At 2:59 pm, Blogger Al B Here said...

I'll admit my ignorance here, but what aspect of marriage is getting everyone so hot and bothered? Is it the use of the word when referring to same-sex couples? Would people have such a problem if it were simply called something else?

At 5:24 pm, Blogger Matt said...

Al - it depends on which opponent you are speaking of, and whether you believe what they say. Some people object to the use of the word "marriage" alone, but would be content with a "separate-but-equal" approach for same-sex couples. Others get completely rabidly insane at any state sanction of homosexual relations.

You also have a spectrum on the other side - some gay and lesbian people would accept a different term than marriage, but there is also a strong current of objection to a differential treatment, likening it to Jim Crow laws in the pre-civil rights movement Southern US. There have also been those who think that the state should get out of the "marriage" business altogether, leaving this to individual religions, and establish a separate civil category that encompasses state-derived benefits and obligations that currently stem from marriage.

At 5:25 pm, Blogger Matt said...

wvtassel - I think the only way that Harper could gain from a whipped Liberal vote is to try to paint the Conservatives as being more democratic by permitting free votes. But in light of the whipped Conservative vote on the Quebecois nation motion which led to Michael Chong's resignation, that would sound rather hollow.

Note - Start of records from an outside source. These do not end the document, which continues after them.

Mo 0.715 7.305 15.3
Mo 7.874 7.304 15.299
Si 3.619 1.928 15.79
Si -1.391 5.902 15.79
Si 5.768 5.902 15.79
Si 3.602 1.924 20.686
Si -1.41 5.898 20.686
Si 5.75 5.898 20.686
Mo 5.707 3.325 21.182
Mo 0.696 7.299 21.182
Mo 7.855 7.299 21.182
Si 0.68 4.717 21.666
Si 7.839 4.717 21.666
Si 2.828 8.691 21.666
Si 0.713 2.187 22.085
Si 2.861 6.161 22.085
Si 5.008 10.135 22.085
Mo 2.853 3.582 22.562
Mo -2.159 7.556 22.562
Mo 5 7.556 22.562
Si 4.992 4.995 23.072
Si -0.02 8.97 23.072
Si 7.14 8.97 23.072
Si 5.009 2.454 23.489
Si -0.002 6.428 23.489
Si 7.157 6.428 23.489
Mo -0.009 3.849 23.986
Mo 7.15 3.849 23.986
Mo 2.139 7.823 23.986
Si -0.012 1.271 24.459
Si 2.136 5.245 24.459
Si 4.284 9.219 24.459
Si 2.135 2.708 24.926
Si 4.283 6.682 24.926
Si 6.431 10.656 24.926
Mo 4.28 4.105 25.374
Mo -0.731 8.079 25.374
Mo 6.428 8.079 25.375
Si -0.726 5.505 25.856
Si 6.433 5.505 25.856
Si 1.422 9.479 25.855
Si -0.726 2.961 26.327
Si 6.434 2.961 26.327
Si 1.422 6.935 26.327
Mo 1.423 4.361 26.794
Mo 8.582 4.361 26.794
Mo 3.571 8.335 26.794
Si 1.41 1.785 27.301
Si 3.558 5.759 27.301
Si 5.706 9.733 27.301
Si 3.563 3.219 27.733
Si -1.449 7.193 27.733
Si 5.71 7.193 27.733
Mo -1.454 4.619 28.161
Mo 5.705 4.619 28.161
Mo 0.694 8.593 28.161
Si 0.687 6.026 28.678
Si 7.846 6.026 28.678
Si 2.835 10 28.678
Si 0.72 3.474 29.203
Si 7.88 3.474 29.203
Si 2.868 7.448 29.202
Mo 0.697 0.915 29.583
Mo 2.844 4.889 29.583
Mo 4.992 8.863 29.583
Si 2.868 2.256 30.056
Si -2.144 6.23 30.056
Si 5.015 6.229 30.056
Si 4.951 3.745 30.501
Si -0.061 7.72 30.5
Si 7.098 7.72 30.5
Mo -0.05 5.079 30.896
Mo 7.11 5.079 30.896
Mo 2.098 9.053 30.896
Si -0.203 2.611 31.382
Si 1.945 6.585 31.381
Si 4.093 10.559 31.381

At 10:09 pm, Blogger Al B Here said...

My uncle died long before gay marriages were ever discussed, so I never got a chance to hear his view of it. Part of me wonders if he would have gotten married had it been legal.

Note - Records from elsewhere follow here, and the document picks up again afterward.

C 8.83 4.089 8.278
C 5.851 4.821 8.309
C 2.88 5.562 8.293
C -0.13 6.309 8.287
C 7.984 7.046 8.31
C 4.996 7.778 8.308
C 2.008 8.512 8.319
C 10.122 9.261 8.304
C 7.13 9.995 8.299
C 4.142 10.727 8.309
Si -0.114 -0.105 8.934
Si 7.989 0.629 8.933
Si 5 1.367 8.938
Si 2.037 2.08 8.888
Si 10.096 2.839 8.867
Si 7.134 3.593 8.935
Si 4.147 4.327 8.947
Si 1.166 5.096 8.891
Si 9.271 5.805 8.931
Si 6.275 6.547 8.942
Si 8.415 8.773 8.939
Si 5.423 9.496 8.945
Si 3.29 7.28 8.954
Si 0.295 8.023 8.95
Si 2.433 10.236 8.953
C 10.089 2.838 10.717
C -0.107 -0.095 10.841
C 7.991 0.635 10.832
C 4.995 1.367 10.835
C 2.047 2.07 10.751
C 7.141 3.598 10.831
C 1.167 5.108 10.754
C 9.275 5.802 10.833
C 6.279 6.546 10.838
C 8.418 8.781 10.834
C 5.418 9.486 10.847
C 4.149 4.329 10.857
C 3.281 7.271 10.86
C 0.282 8.02 10.862
C 2.427 10.23 10.867
Si 0.735 3.336 11.157
Si 9.712 1.147 11.439
Si 6.703 1.874 11.444
Si 8.868 4.066 11.441
Si 7.995 7.048 11.437
Si 1.592 0.396 11.504
Si 3.707 2.601 11.465
Si 5.868 4.823 11.48
Si 2.847 5.542 11.491
Si -0.119 6.279 11.492
Si 4.988 7.752 11.49
Si 1.988 8.496 11.489
Si 10.121 9.283 11.48
Si 7.123 10.001 11.459
Si 4.143 10.727 11.465
C 0.736 3.331 12.882
C 9.728 1.177 13.338
C 6.687 1.886 13.315
C 8.004 7.058 13.3
C 7.115 10.01 13.349
C 3.691 2.612 13.376
C 8.903 4.054 13.364
C 5.907 4.833 13.397
C 2.827 5.505 13.431
C 4.969 7.722 13.408
C 1.973 8.486 13.376
C 10.117 9.316 13.393
C 4.14 10.713 13.358
C 1.595 0.419 13.497
C -0.127 6.256 13.451
Si 0.36 1.841 13.906
Si 8.408 2.363 13.934
Si 2.216 3.738 13.897
Si -0.373 4.386 13.909
Si 7.664 5.335 13.931
Si 3.689 8.982 13.932
Si 6.259 0.162 13.953
Si 3.337 0.889 14.012
Si 5.425 3.129 13.995
Si 9.677 7.588 13.967
Si 6.7 8.258 13.961
Si 8.81 10.562 13.953
Si 4.554 5.965 14.058
Si 1.57 6.733 14.088
Si 0.725 9.745 14.075
C 0.737 3.304 15.204
H 6.7 8.213 15.434
O 7.947 5.467 15.547
O 3.639 0.968 15.638
O 8.385 2.205 15.576
O 3.503 8.931 15.559
O 8.571 10.768 15.587
N 6.303 0.415 15.697
O 4.553 5.685 15.701
N 9.502 7.792 15.683
N 5.374 3.106 15.757
N 0.755 9.428 15.823
N 1.634 6.793 15.87
Si 7.924 0.767 16.208
Si 5.057 1.468 16.3
H 0.722 3.278 16.294
Si 2.148 8.432 16.302
Si 8.974 6.337 16.448
Si 5.008 4.498 16.738
O 10.344 5.457 16.717
Si -0.602 8.784 16.703
Si 0.608 6.257 17.185
H 6.807 9.343 17.16
H 7.526 9.248 17.298
O 6.118 5.168 17.723
O 0.035 7.689 17.732
O 7.893 0.891 17.79
O 3.909 3.932 17.835
O 8.196 6.789 17.766
O 2.607 8.416 17.832
O 9.806 9.718 17.829
O 4.901 1.518 17.917
Si 6.856 6.345 18.547
O 1.158 5.655 18.611
Si 3.992 2.592 18.759
O 5.904 7.642 18.755
O 0.247 0.694 18.876
O 2.509 1.995 18.976
Si 10.004 10.484 19.235
Si 7.598 0.375 19.287
O 2.034 10.424 19.346
Si 2.449 8.86 19.364
O 5.986 10.348 19.369
Si 1.709 0.752 19.583
Si 5.504 8.835 19.783
O 8.543 10.797 19.776
O 7.435 5.793 19.944
Si 0.677 6.374 20.027
O 3.913 8.796 20.034
O 10.137 6.208 20.117
O 1.41 7.841 20.094
O 7.417 1.722 20.159
O 4.628 2.806 20.221
O -0.387 9.822 20.576
Si 8.804 5.512 20.759
O 8.93 3.885 20.88
O 1.437 0.859 21.191
O 6.206 8.446 21.178
Si 7.918 2.704 21.356
O 1.193 5.652 21.39
Si 5.126 2.614 21.744
Si 0.212 10.676 21.844
O 6.546 3.383 21.912
O 5.436 1.071 22.16
O 8.573 6.141 22.221
O 7.605 10.418 22.17
O 8.649 1.834 22.515
Si 6.608 9.207 22.528
O 10.53 0.054 22.789
O 3.98 3.118 22.75
O 1.26 9.896 22.806
Si 8.972 0.326 23.014
Si 1.293 5.782 22.994
O 5.32 9.817 23.283
O 2.348 6.921 23.442
Si 5.279 0.245 23.544
O 1.83 4.373 23.548
Si 7.731 6.607 23.497
O 7.343 8.162 23.471
O 6.397 5.702 23.663
O -0.099 6.129 23.729
O 3.716 0.226 23.872
Si 3.183 3.66 24.036
Si 2.037 10.354 24.162
O 8.615 0.008 24.58
O 4.591 7.315 24.692
O 6.135 0.886 24.784
O 4.199 4.677 24.778
Si 5.297 5.858 24.827
O 8.636 6.521 24.814
Si 2.994 7.521 24.788
O 2.577 9.056 24.935
O 1.506 0.127 25.129
O 2.647 2.531 25.066
Si 10.13 6.048 25.093
O -0.054 2.152 25.206
O 8.271 2.37 25.349
Si 7.597 0.871 25.517
O 9.993 4.465 25.459
Si 1.424 1.65 25.68
Si 9.738 2.909 25.82
O 2.529 6.697 26.118
O -0.285 7.145 26.116
O 6.132 5.86 26.205
H 0.797 4.684 26.615

A reaction's end (C83H5N13O62Si122), relaxed in r2SCAN:
285
Lattice="11.0972 0 0 -0.4268 11.089 0 -0.4669 -0.38 26.8402" pbc="T T T"
C 7.991 0.695 0.538
C 2.032 2.052 0.71
C 3.291 7.283 0.691
C 0.214 7.941 0.683
C 10.134 2.933 0.793
C 6.345 6.51 0.752
N 5.009 1.371 0.92
C 1.22 5.052 0.861
N 8.379 8.78 0.883
N 5.41 9.56 0.863
N 2.454 10.243 0.938
N 10.548 10.964 0.894
N 7.099 3.602 0.966
N 4.197 4.278 0.969
N 9.255 5.818 1.002
Si 7.108 10.001 1.25
Si 9.733 1.129 1.304
Si 6.685 1.896 1.346
Si 5.032 7.847 1.278
Si 1.998 8.545 1.329
Si 10.05 9.282 1.291
Si 1.581 0.318 1.357
Si 3.762 2.582 1.359
Si 0.769 3.325 1.422
Si 8.781 4.129 1.427
Si 5.846 4.771 1.432
Si 2.949 5.509 1.423
Si 8.053 7.07 1.4
Si 4.143 10.752 1.358
Si -0.154 6.243 1.462
C 1.581 0.372 3.246
C 9.687 1.127 3.209
C 6.714 1.85 3.238
C 4.997 7.767 3.195
C 1.996 8.491 3.226
C 10.129 9.233 3.206
C 7.133 10.023 3.181
C 4.146 10.727 3.245
C 3.717 2.585 3.255
C 0.749 3.327 3.289
C 8.835 4.082 3.294
C 5.86 4.822 3.298
C 2.886 5.558 3.291
C -0.115 6.281 3.313
C 7.984 7.051 3.275
Si 8.841 10.481 3.841
Si 6.28 0.134 3.874
Si 3.291 0.863 3.888
Si 0.303 1.598 3.881
Si 8.411 2.346 3.885
Si 5.43 3.083 3.895
Si 2.457 3.823 3.909
Si 10.551 4.555 3.918
Si 7.561 5.322 3.917
Si 4.587 6.057 3.901
Si 1.595 6.78 3.904
Si 9.694 7.532 3.901
Si 6.703 8.291 3.855
Si 3.714 9 3.86
Si 0.725 9.732 3.87
C 8.839 10.474 5.749
C 6.279 0.132 5.776
C 3.293 0.867 5.783
C 0.303 1.601 5.773
C 8.415 2.345 5.779
C 5.435 3.087 5.784
C 2.45 3.828 5.793
C 10.552 4.563 5.798
C 7.561 5.318 5.798
C 4.583 6.057 5.789
C 1.591 6.785 5.794
C 9.691 7.531 5.788
C 6.698 8.277 5.765
C 3.714 8.998 5.769
C 0.73 9.73 5.769
Si 1.584 0.364 6.394
Si 9.692 1.104 6.389
Si 6.71 1.854 6.411
Si 3.73 2.594 6.407
Si 0.739 3.329 6.404
Si 8.836 4.078 6.402
Si 5.855 4.818 6.415
Si 2.879 5.557 6.41
Si -0.125 6.298 6.406
Si 7.982 7.044 6.412
Si 4.997 7.779 6.412
Si 2.01 8.508 6.416
Si 10.12 9.253 6.405
Si 7.131 9.993 6.4
Si 4.144 10.723 6.407
C 1.587 0.36 8.276
C 9.692 1.1 8.27
C 6.708 1.858 8.302
C 3.735 2.598 8.287
C 0.738 3.332 8.286
C 8.83 4.084 8.275
C 5.85 4.817 8.305
C 2.88 5.558 8.29
C -0.131 6.304 8.283
C 7.983 7.041 8.306
C 4.995 7.774 8.305
C 2.008 8.507 8.316
C 10.121 9.256 8.301
C 7.129 9.99 8.296
C 4.142 10.723 8.306
Si -0.114 -0.11 8.931
Si 7.989 0.625 8.93
Si 4.999 1.362 8.936
Si 2.036 2.074 8.885
Si 10.096 2.833 8.864
Si 7.133 3.589 8.931
Si 4.146 4.322 8.944
Si 1.165 5.09 8.887
Si 9.269 5.8 8.928
Si 6.274 6.543 8.939
Si 0.293 8.017 8.947
Si 8.414 8.768 8.935
Si 5.422 9.491 8.942
Si 3.29 7.275 8.952
Si 2.432 10.231 8.95
C 2.046 2.064 10.748
C 10.088 2.832 10.715
C 1.166 5.102 10.75
C -0.107 -0.1 10.839
C 7.99 0.631 10.829
C 4.994 1.362 10.833
C 7.139 3.595 10.826
C 9.272 5.797 10.832
C 6.276 6.543 10.835
C 8.415 8.776 10.831
C 5.415 9.482 10.844
C 4.148 4.324 10.854
C 3.28 7.268 10.86
C 0.279 8.014 10.857
C 2.425 10.226 10.865
Si 0.734 3.33 11.154
Si 9.711 1.141 11.438
Si 6.702 1.872 11.44
Si 8.866 4.061 11.439
Si 7.99 7.045 11.436
Si 1.592 0.391 11.504
Si 3.706 2.596 11.463
Si 5.866 4.82 11.475
Si 2.846 5.537 11.489
Si -0.121 6.273 11.487
Si 4.987 7.749 11.49
Si 1.983 8.492 11.486
Si 10.119 9.277 11.476
Si 7.121 9.997 11.454
Si 4.141 10.723 11.465
C 0.735 3.324 12.879
C 9.727 1.168 13.339
C 6.687 1.886 13.309
C 7.997 7.056 13.302
C 7.112 10.008 13.343
C 3.69 2.608 13.374
C 8.901 4.047 13.361
C 5.904 4.833 13.39
C 2.825 5.501 13.429
C -0.13 6.249 13.442
C 4.968 7.722 13.412
C 1.963 8.481 13.372
C 10.112 9.309 13.388
C 4.137 10.709 13.359
C 1.595 0.413 13.502
Si 6.259 0.163 13.946
Si 0.36 1.835 13.905
Si 8.409 2.356 13.935
Si 2.215 3.733 13.894
Si -0.373 4.38 13.905
Si 7.661 5.329 13.926
Si 3.679 8.976 13.928
Si 8.806 10.551 13.949
Si 3.338 0.887 14.017
Si 5.424 3.131 13.988
Si 9.675 7.58 13.959
Si 6.697 8.263 13.972
Si 4.552 5.965 14.053
Si 1.563 6.726 14.083
Si 0.716 9.739 14.077
C 0.737 3.298 15.2
O 7.944 5.45 15.543
H 6.705 8.258 15.454
O 3.651 0.975 15.643
O 8.401 2.186 15.579
O 3.471 8.911 15.551
O 8.559 10.732 15.587
N 6.312 0.426 15.683
N 5.382 3.119 15.75
O 4.556 5.694 15.697
N 9.499 7.77 15.672
N 0.729 9.42 15.829
N 1.621 6.782 15.864
Si 7.93 0.748 16.204
Si 5.073 1.481 16.296
H 0.723 3.273 16.29
Si 2.118 8.419 16.302
Si 8.988 6.311 16.433
Si 5.018 4.51 16.733
O 10.357 5.431 16.699
Si -0.634 8.77 16.708
Si 0.604 6.247 17.184
H 4.56 9.76 17.257
O 6.127 5.186 17.718
O 0.015 7.674 17.731
O 7.904 0.829 17.786
O 3.92 3.948 17.833
O 8.245 6.759 17.766
O 2.564 8.381 17.833
O 9.741 9.681 17.84
H 4.52 10.258 17.8
O 4.947 1.554 17.917
Si 6.895 6.345 18.536
O 1.157 5.649 18.611
O 6.006 7.69 18.71
O 0.352 0.615 18.783
Si 4.025 2.613 18.762
O 2.557 1.982 18.979
Si 10.047 10.475 19.211
Si 7.662 0.403 19.319
Si 2.496 8.832 19.369
O 2.136 10.409 19.394
O 6.104 10.337 19.463
Si 1.769 0.723 19.566
O 9.079 -0.151 19.818
Si 5.572 8.822 19.786
O 7.449 5.786 19.94
Si 0.693 6.37 20.032
O 3.977 8.743 20
O 7.431 1.773 20.14
O 10.151 6.224 20.128
O 1.453 7.824 20.11
O 4.655 2.843 20.223
O -0.348 9.794 20.545
Si 8.817 5.532 20.77
O 8.954 3.908 20.916
O 1.425 0.856 21.159
O 6.231 8.387 21.192
Si 7.937 2.721 21.365
O 1.2 5.634 21.39
Si 5.144 2.629 21.747
Si 0.223 10.662 21.818
O 6.565 3.39 21.933
O 5.446 1.08 22.145
O 8.571 6.184 22.219
O 7.608 10.399 22.152
O 8.66 1.819 22.503
Si 6.611 9.191 22.526
O 10.535 0.023 22.764
O 3.991 3.122 22.752
O 1.278 9.898 22.787
Si 8.979 0.307 22.994
Si 1.298 5.773 22.994
O 5.311 9.815 23.246
O 2.348 6.917 23.439
Si 5.284 0.244 23.523
Si 7.731 6.619 23.506
O 7.336 8.174 23.509
O 1.835 4.367 23.555
O 6.401 5.706 23.662
O -0.097 6.119 23.724
O 3.723 0.231 23.857
Si 3.191 3.658 24.039
Si 2.046 10.355 24.147
O 8.624 -0.003 24.562
O 4.593 7.314 24.688
O 6.144 0.871 24.768
O 4.206 4.676 24.782
Si 5.301 5.859 24.825
O 8.64 6.514 24.818
Si 2.996 7.521 24.783
O 2.585 9.058 24.922
O 1.513 0.124 25.116
O 2.657 2.526 25.067
Si 10.134 6.04 25.091
O -0.047 2.147 25.201
O 8.278 2.358 25.34
Si 7.606 0.857 25.503
O 9.996 4.457 25.456
Si 1.43 1.644 25.674
Si 9.742 2.9 25.814
O 2.53 6.7 26.113
O -0.279 7.137 26.113
O 6.137 5.862 26.202
H 0.798 4.677 26.611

I recall that my grade 9 history teacher, Pat O'Brien, chose to sit as an independent when this issue came up last time around. Sure, London can be pretty closed-minded, but I've often wondered whether his choice reflected his own personal beliefs or the beliefs of his constituents. If his stance was indicative of his constituents, so be it. But if he was simply abusing his position to force his views on others, I strongly object.

All that being said, I don't believe the government has any business meddling in personal lives of its citizens. If two people want to celebrate a life commitment to one another and call it marriage, civil union or even call it happy-time singalong, then so be it.

At 12:16 am, Blogger kasie said...

it seems to me that there is a contradiction happening when a person is frustrated by party politics and yet still wants to see party members tow a certain line and have a whipped vote. so much for democracy and representation.

At 12:37 am, Blogger Matt said...

Kasie - I didn't realize you had a blog! I'll have to start reading it.

I'm frustrated more by the internal mechanics of party politics than by the overall nature of the party system. I may not be overly content with the options that I have between the parties, but I do think that most people vote for a party platform and leader, rather than for their local MP (this of course does vary from riding to riding somewhat). In light of that fact, it is incredibly frustrating that certain individuals run under a party banner, but don't support key principles of the party. Most of the Ontario "Liberals" who oppose gay marriage would never have been elected in their ridings had they run as Conservatives - especially the gang of Scarborough MPs that is at the forefront of the opposition to gay marriage. Since we do have a system that is dominated by the parties, I think that more individual MPs should have the courage of their convictions, and run for the party that actually is in line with their political views.

I also tend to subscribe more to the stance that an MP is elected not merely to be the unquestioning representative of their constituents' current views, but also to provide leadership on social/political issues for their riding. If their constituents end up being unhappy with the overall record of their MP, then they can turf them out next election. But that's a subject for another, more detailed post (or lengthy academic paper).